▸ **What the task asks**
Using the data that follows, return exactly the lines from the one that contains "Sn₂SiGeO₈; Imm2, no. 44; PBE+D3(BJ); 10.7" through the one that contains "Computed values", ends included.

▸ **Material for this task**
★ ★ ★ ★

| Crystal | Symmetry | Case | Functional | V/N [Å³/atom] | experimental value |
|---|---|---|---|---|---|
| B2 AgCd | - | - | r²SCAN | 18.8 | volume 18.46 Å³/atom (diffraction) |
| LiNbO3-type zinc metagermanate | R3c | at a pressure of 3 GPa | LDA | 9.3 | - |
| trigonal AuPd2CuSn2 | P3m1 | - | rMS-RPBEl | 16.9 | - |
| trigonal Mg2SiS4 | P-3m1 | under uniaxial strain of +1% in the [11-20] direction | GGA-PBEsol | 19.8 | - |
| Fe3Rh2PdNi6 | Pmm2 | - | HSE | 12.2 | - |
| monoclinic Ag5Cu3 | P2/m | - | EAM (force field) | 15.4 | - |
| Ti2V3Cu | R-3m | - | TM | 14.3 | - |
| HfTa2N | P4/nmm | - | r²SCAN-L | 15.2 | - |
| tetragonal Y2Pd2O5 | P4_2/m | - | GGA-PBEsol | 12.2 | - |
| Zr3Ru2Pt | P4/mmm | - | r²SCAN-L | 18.0 | - |
| orthorhombic CdSnO2 | Pmm2 | at a pressure of 8 GPa | rVV10 | 15.6 | - |
| orthorhombic Pd3S | Cmcm | -2% biaxial strain parallel to (010) | r²SCAN | 15.4 | - |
Calculated properties

With r2SCAN, we obtain for F at the Σ3(110) twist GB in bcc Mo (interstitial, 1.19 solute atoms per nm²) a shortest F-Mo distance of 2.08 Å, a Bader charge of the F solute of -0.83 e and an expansion normal to the boundary, relative to the clean one of 0.07 Å.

Formula	Symmetry	Case	Method	Volume [Å³ per atom]	observed
orthorhombic Ag2HgGeSe4	No. 31	-	HSE	27	-
MnSnF6	R-3	-	HSE	16	volume = 14.93 Å³/atom (diffraction)
tetragonal Dy3MgMn4Si4	No. 99	-	r²SCAN	19	-
tetragonal Ra4Hf3TiO12	No. 123	-	HSE	15	-
rhombohedral cuprous selenocyanate	No. 160	-	HSE	21	-
olivine-type NaYGeO4	-	-	r²SCAN	14	-
orthorhombic Th3OsTe2	No. 63	non-spin-polarized	HSE	31	-
rhombohedral dysprosium oxide fluoride	-	-	r²SCANh	13	-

First-principles data

HSE06 hybrid DFT predicts that AgDySe₂ [I4₁md] has a volume per atom of 24.8 Å³/atom.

| formula | space group | theory | result | experiment |
|---|---|---|---|---|
| In2O(PO4) | C2/m, #12 | r²SCAN | crystal density 5.45 g/cc; formation energy with respect to competing phases 61 meV per atom; atomisation energy per atom 4.83 eV atom⁻¹ | - |
| Na2CoO3 | Cmc2_1, #36 | r²SCAN | crystal density 3.04 g/cc; formation energy with respect to competing phases 19 meV per atom; atomisation energy per atom 4.01 eV atom⁻¹ | - |
| SmCuP2 | I4/mmm | r²SCAN | crystal density 6.51 g/cc; formation energy with respect to competing phases 37 meV per atom; DOS(E_F) 0.19 per eV per atom | - |
| GaAl2N3 | Cmc2_1, #36 | r²SCAN | crystal density 4.28 g/cc; formation energy with respect to competing phases 2 meV per atom; atomisation energy per atom 5.37 eV atom⁻¹ | - |
| V4AlSn | P4/mmm, #123 | r²SCAN | crystal density 6.30 g/cc; formation energy with respect to competing phases 47 meV per atom; atomisation energy per atom 4.44 eV atom⁻¹; DOS(E_F) 0.93 per eV per atom | - |
| V6O5F19 | Cm | r2SCAN+U+rVV10 | crystal density 3.48 g/cc | - |
| HfV2O6 | Pbcn, #60 | r2SCAN+U | crystal density 6.81 g/cc; formation energy with respect to competing phases 18 meV per atom | - |
| LiZnBO3 | Cc, #9 | r²SCAN | crystal density 3.71 g/cc; formation energy with respect to competing phases 11 meV per atom; atomisation energy per atom 5.20 eV atom⁻¹ | - |
| MgRhSb | F-43m, #216 | r²SCAN | crystal density 6.93 g/cc; formation energy with respect to competing phases 31 meV per atom; atomisation energy per atom 3.81 eV atom⁻¹; DOS(E_F) 0.56 per eV per atom | - |
| rock-salt NaBr | Fm-3m, #225 | r²SCAN | crystal density 3.24 g/cc; atomisation energy per atom 3.01 eV atom⁻¹ | density = 3.203 g/cm³ (rock salt, 298 K, X-ray density), cohesive energy = 3 eV per atom (NaCl type) |
| adamite-type Co2(PO4)(OH) | - | r2SCAN+U+rVV10 | crystal density 3.83 g/cc; formation energy with respect to competing phases -13 meV per atom | - |
| Lu4CoGe8 | Pmm2, #25 | r²SCAN | crystal density 9.00 g/cc; formation energy with respect to competing phases 21 meV per atom; atomisation energy per atom 4.65 eV atom⁻¹; DOS(E_F) 0.37 per eV per atom | - |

PBE0-D3(BJ)//ωB97X-D3(BJ) predicts that gaseous MoF2 (name: molybdenum difluoride) (remark: not checked against measurements; a ground state's spin is unsure) has an adiabatic electron affinity of 1.39 eV and an anion vertical detachment energy of 2.07 eV.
Calculated properties

Within HSE12, hafnium replacing titanium (Hf_Ti) in tetragonal CuMoTi (P4/nmm, #129) (1 in 8) is found to have a density of states within about 0.4 eV of the Fermi level of 0.356 states/eV per atom. a (11-20)-oriented hexagonal AuCr4GeC2 surface (P-6m2, #187) (4.3 Å film) was studied in r2SCAN meta-GGA, where its density of states within about 0.2 eV of the Fermi level equals 0.546 states/eV per atom, its spin polarisation near the Fermi level equals 7.20 % and its largest spin moment on one atom equals 2.550 μB.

hexagonal GeMn₃, +1.2% biaxial strain parallel to (112̄0) / PET-OMat-S (machine-learned potential) (remark: without LO-TO splitting) / top zone-centre optical mode: 289 cm^-1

PBE predicts that Ta<sub>2</sub>AsP (space group P-6m2, #187) (P-6m2 order with 25% unlike pairs) has an average DOS within approximately ±0.4 eV of the Fermi level of 0.191 states/eV per atom. r2SCAN+rVV10 predicts that VNaO<sub>2</sub> (space group C2/m, #12) has an average DOS within approximately ±0.4 eV of the Fermi level of 0.405 states/eV per atom and a largest atomic spin magnetic moment of 1.745 μB. Experimentally, it has an ordered moment of 0.98 μB (powder, for V).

Calculated properties

crystal; space group; theory; average volume per atom [A^3/atom]
Sn₂SiGeO₈; Imm2, no. 44; PBE+D3(BJ); 10.7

Computed values

When interstitial Ti in 4H-SiC in P63mc (4H polytype, charge 0, spin 1, about Cs symmetry, nucleus: C with 4 Si at 1.80 to 1.97 Å and 1 Ti at 2.14 Å, 2.14 Å from the atom with the most spin, mean of 2 alike) is calculated with PBEsol on HSE06 geometries (remark: the ground state is unsure), the carbon-13 contact hyperfine coupling is 0.65 MHz, the dipolar part of the ¹³C hyperfine interaction, (A∥ − A_iso)/2 is 2.32 MHz and the net spin within the atom's Voronoi cell is 0.084 electrons.
We ran HSE06 on the nitrogen-vacancy (NV) center (NC–VC) in cubic diamond (carbon) (charge -2, spin 1/2, about Cs symmetry, nucleus: C with 4 C at 1.54 to 1.56 Å, 2.46 Å from the atom with the most spin, mean of 2 alike) and found that its carbon-13 contact hyperfine coupling is 25.8 MHz, its dipolar part of the ¹³C hyperfine interaction, (A∥ − A_iso)/2 is 3.05 MHz, its net spin within the atom's Voronoi cell is 0.025 electrons, its l = 0 projected spin population in the atom's PAW sphere is 0.004 electrons and its integrated p spin density inside the atomic PAW sphere is 0.014 electrons.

★ ★ ★ ★

▸ **Task response**
Sn₂SiGeO₈; Imm2, no. 44; PBE+D3(BJ); 10.7

Computed values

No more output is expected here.